Western elk hunting can be a very wide range of shooting distances and cover circumstances. Everything from point blank to too far, and wide open to shooting through gaps in rocks or trees.
Depending on if you already have a place to go, ask them what they recommend in terms of variable versus fixed and what power they would use for their hunt.
If you don't have a good idea of where that will be when the time comes, and you can't predict the circumstances, then go with a good variable. If you balance between what you spent on the guns, clothes, travel, tags, etc., it doesn't make sense to go cheap on the scope.
If you have good vision skills, you won't need very high mag, but that doesn't mean you might not find yourself someplace with enough time to crank up magnification before you shoot. If you have something like a typical 3.5-10X, you would be fine. More than that is okay too, but as you know that adds to the price tag.
Some years are a fast short shot in heavy cover at close quarters, other years are a peek-a-boo shot between obstructions at over 400 yards. With a variable, you can make both of those scenarios work.
Some years you are sorting through hundreds of elk in a migration, and other years you are scratching for a chance at an elk from a resident herd. The later the season you hunt, the more skittish and shy the elk become. Any scope will do on a 200 yard broadside shot against a snow background, but some years are like hunting in summer foliage and the elk know it.

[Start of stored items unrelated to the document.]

## orthorhombic Na₂Sr₅Y₂H₄O₁₂ [Fmm2, #42]
ML-r2SCAN results
electron band mass: 0.64 m_e

## hexagonal Y₄Ni₁₂Al [P6₃/m, #176]
ML-r2SCAN results
predicted band-gap energy: 0.00 eV

## CdS/InₓGa₁₋ₓAs (x = 0.125) heterostructure on In₀.₁₈₇₅Al₀.₁₈₇₅Ga₀.₆₂₅As(110)
ML-HSE06 with spin–orbit coupling results
remark: this method failed a lab check
conduction-band edge of In₀.₁₂₅Ga₀.₈₇₅As above that of CdS: 0.26 eV

## tetragonal ZrCdS [P4/nmm, #129]
ML-PBEsol with spin–orbit coupling results
electrical resistivity at 300 K: 35.3 micro-ohm cm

Formula	Symmetry	System	Theory	Adsorption energy of H by r2SCAN [eV]
Cr2IrP2	Pnnm	(221) surface	ML-r2SCAN	-0.66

crystal, symmetry, functional, result
SrAmSi, P4/nmm, ML-r²SCAN+rVV10, volume per atom 30.5 Å3/atom
GaMo3Se3, P-3, ML-r²SCAN+rVV10, energy of the lowest non-ferromagnetic order relative to the ferromagnetic state -9 meV per magnetic atom
ZrRhTl, Imm2, ML-DFT-r2SCAN, minimum reflectance of the dip 48.0 %
Ca2BeAg3Sb4, P-4m2, ML-r²SCAN+rVV10, reflectance at 633 nm 40.9 %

amorphous Ge22Si35Te33S10
functional: ML-r²SCAN+rVV10
remark: a learned potential made the glass
formation energy: 0.0 eV/atom

SrLiMn3ZnBi3O3 in No. 29
functional: ML-DFT-HSE06
predicted band gap: 0.2 eV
Surrogate-model predictions for real and hypothetical materials (not simulated directly):

RbCu₃In₆SiTe₁₃ in R3 was studied in an ML model of an optimally tuned hybrid with spin-orbit coupling, where its estimated band gap equals 1.4 eV.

formula	space group	method	remark	estimated bandgap [eV]
Ac4 Cr5 O15 Sr1	C2/m	ML-HSE	-	0.0
AlIn2NiTe3Au2	P213	ML-HSE	-	0.0
Ba6 Bi3 P1	C2/m	ML-HSE	-	1.0
Mg24 O32 Pb1 Zn7	Pm3̄m	ML-DD-r2SCANH with spin-orbit coupling	-	4.2
Ba5(AsO4)3F	P63/m	ML-HSE	-	6.1
CsZr2V3O12	P213	ML-HSE	-	4.6
Ge1 O6 Pd2	C2/m	ML-HSE	-	3.0
Cu1 Mo2 Se8 Sr1	P1	ML-HSE	-	0.3
Cr1 Hf1 O6 Sb1	P4₂nm	ML-HSE	-	4.4
Ca2 K3 Na1 O6 Sr2	P4̄2m	ML-HSE	-	4.0
Ca1 F6 Na2 Pb1	P2₁	ML-HSE	-	6.3
Ni5 O7 Si1	R3m	ML-HSE	-	3.9
Ac3 H4 N7 Si3 Sr2	I4/mmm	ML-HSE	-	2.9
As2 Cu1 Tm1	P4/nmm	ML-HSE	4f levels left out	0.0
Au1 Cs3 Si4	Pmmn	ML-HSE	-	1.4
B2 Ba1 S6	Cmce	ML-HSE06+D3	-	3.5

MnPt7Ge2Bi2 (I4/mmm) | ML-DFT-r2SCAN | ħω_p: 4.52 eV
ZrMoN2 (R-3m) | ML-DFT-r2SCAN | intraband plasma energy at the r2SCAN level: 6.23 eV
{"compound": "YFeIrSi2 (yttrium iron iridium silicide)", "space_group": "I4/mmm, no. 139", "system": "Fe–Ir antisite pair, charge: 0", "method": "ML-r²SCAN", "energy to exchange two nearby atoms [eV]": 0.17}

# Learned estimates of DFT results

- Ag2Al (P31): ML-r²SCAN (remark: without LO-TO splitting) highest optical phonon frequency at Γ 293 1/cm
- BaFeAs2 (Imm2): ML-r2SCAN+rVV10 (remark: without LO-TO splitting) highest optical phonon frequency at Γ 260 1/cm
- RbBaPuO4 (I4mm): ML-r2SCAN+U (remark: without LO-TO splitting) highest optical phonon frequency at Γ 589 1/cm
- Ba<sub>3</sub>CeV<sub>8</sub>Pb<sub>4</sub>O<sub>32</sub> (I-4): ML-r2SCAN+U (remark: without LO-TO splitting) highest optical phonon frequency at Γ 935 1/cm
Values estimated by a neural network for materials that may not exist (not simulated directly).

Within ML-r2SCAN, a neutral vacancy on the silicon sublattice in PdTi₇Si₈ (#123) (Si-rich) is found to have a change of net moment of 0.0 μB.

A neutral vacancy on the tellurium sublattice in HgTe (#216) (Te-rich) was studied in ML-r2SCAN+rVV10, where its change of net moment equals 0.0 μB.

A neutral vacancy on the barium sublattice in Ga₄ZnBaO₈ (#44) (Ba-rich) was studied in ML-r2SCAN, where its change of net moment equals 1.9 μB.

A neutral N vacancy in Hf2InN (P63/mmc) (N-rich) was studied in ML-r2SCAN, where its change of net moment equals 0.0 μB.

A neutral vacancy on the silver sublattice in Co₂Ag (#227) (Ag-rich) was studied in ML-r2SCAN, where its change of net moment equals 0.4 μB.

A neutral vacancy on the chlorine sublattice in Os₃La₂O₅Cl₇ (#15) (Cl-rich) was studied in ML-r2SCAN, where its change of net moment equals 0.9 μB.

Within ML-r2SCAN, a neutral vacancy on the oxygen sublattice in RhGdSr₃O₆ (#167) (O-rich) is found to have a change of net moment of 0.0 μB.

Within ML-r2SCAN, a neutral Au vacancy in LaAu2 (I4/mmm) (Au-rich) is found to have a change of net moment of 0.0 μB.

Within ML-r2SCAN, a neutral Co vacancy in Ce3CoC4 (Immm) (Co-rich) is found to have a change of net moment of 0.2 μB.

Within ML-r2SCAN, a neutral O vacancy in CsGeB3O7 (Pna21) (O-rich) is found to have a change of net moment of 0.0 μB.

Within ML-r2SCAN, a neutral W vacancy in Sr2CuWO6 (I4/m) (W-rich) is found to have a change of net moment of 0.9 μB.

Within ML-r2SCAN, a neutral Y vacancy in Y9HfC2N6 (P42/mmc) (Y-rich) is found to have a change of net moment of 0.0 μB.

A neutral vacancy on the aluminum sublattice in Al₂GaP₃ (#9) (Al-rich) was studied in ML-r2SCAN, where its change of net moment equals 2.9 μB.

Within ML-r2SCAN+U, a neutral Pb vacancy in Mg6PbO8 (Fm-3m) (Pb-rich) is found to have a change of net moment of 1.7 μB.

A neutral vacancy on the silver sublattice in Ag₂NbO₆As (#129) (Ag-rich) was studied in ML-r2SCAN, where its change of net moment equals 0.9 μB.

A neutral vacancy on the oxygen sublattice in Gd₂TeO₅ (#85) (O-rich) was studied in ML-r2SCAN, where its change of net moment equals 0.0 μB.

A neutral vacancy on the fluorine sublattice in Zr₂F (#162) (F-rich) was studied in ML-r2SCAN, where its change of net moment equals 0.1 μB.

A neutral vacancy on the oxygen sublattice in Ti₄BaO₉ (#188) (O-rich) was studied in ML-r2SCAN, where its change of net moment equals 0.0 μB.

Within ML-r2SCAN+rVV10, a neutral P vacancy in ZnSnP2 (I-42d) (P-rich) is found to have a change of net moment of 1.0 μB.

A neutral vacancy on the oxygen sublattice in HfInAuO₅ (#4) (O-rich) was studied in ML-r2SCAN+U, where its change of net moment equals 0.0 μB.

Within ML-r2SCAN+U, a neutral vacancy on the oxygen sublattice in Fe₃YSr₂O₈ (#123) (O-rich) is found to have a change of net moment of 0.0 μB.

A neutral Se vacancy in CrNb3Se6 (P6322) (Se-rich) was studied in ML-r2SCAN, where its change of net moment equals 0.0 μB.

A neutral vacancy on the tellurium sublattice in Tl₂Te (#225) (Te-rich) was studied in ML-r2SCAN, where its change of net moment equals 0.0 μB.

A neutral vacancy on the nitrogen sublattice in GaSr₆N (#12) (N-rich) was studied in ML-r2SCAN, where its change of net moment equals 0.0 μB.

compound; space group; functional; result
Ho2Zr2Ti3Al5Ru; Pmm2; ML-DFT-r2SCAN; interband imaginary permittivity ε″ at 0.75 eV 45.0
Ba5Cr5O14; P-3m1; ML-DFT-HSE06; magnetization 0.003 T
Co4CuZr5; P4/mmm; ML-DFT-r2SCAN; atomisation energy per atom 5.46 eV atom⁻¹
ZnPd3O4; Pmna; ML-r2SCAN+U; average volume per atom 12.0 Å³ per atom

Get the most reliable scope you can afford and learn to shoot it fast under pressure from hasty positions and you will greatly increase your odds. It can be very difficult to sort out elk in tight cover in terms of cows, spikes, and legal bulls. That puts demands on the scope, your vision, skills, and ethics. For many folks I have helped, the whole season amounted to a 15 second opportunity.
Western elk live and die on fence lines. Some say it is easy to kill an elk, I say it isn't because you need to kill it quick enough to avoid boundary issues. I have hunted some of the same grounds over 33 years straight and over those years I have sat with several hunters per season in addition to hunting my own tags. The majority of the folks I have helped were outright rookies or low experience.
I didn't keep a journal but I wish I had. I can tell you of the failed opportunities that not knowing how to run their scope or run it fast enough is a major cause of going home empty. The vast majority of time, there isn't enough time to set up and play with elevation or windage knobs. You can find time to swing a magnification most of the time. Learn to use the reticle quickly. About one time in five, you will have time to dial scope knobs in my experience, which is a way to advocate for learning how to shoot hold over for distance and wind. Pay as much attention to the reticle system as anything else.
There is nothing like helping someone earn their first elk. It keeps me alive and looking forward to elk season every year. I'm looking forward to hearing what scope you pick and the story of your first elk.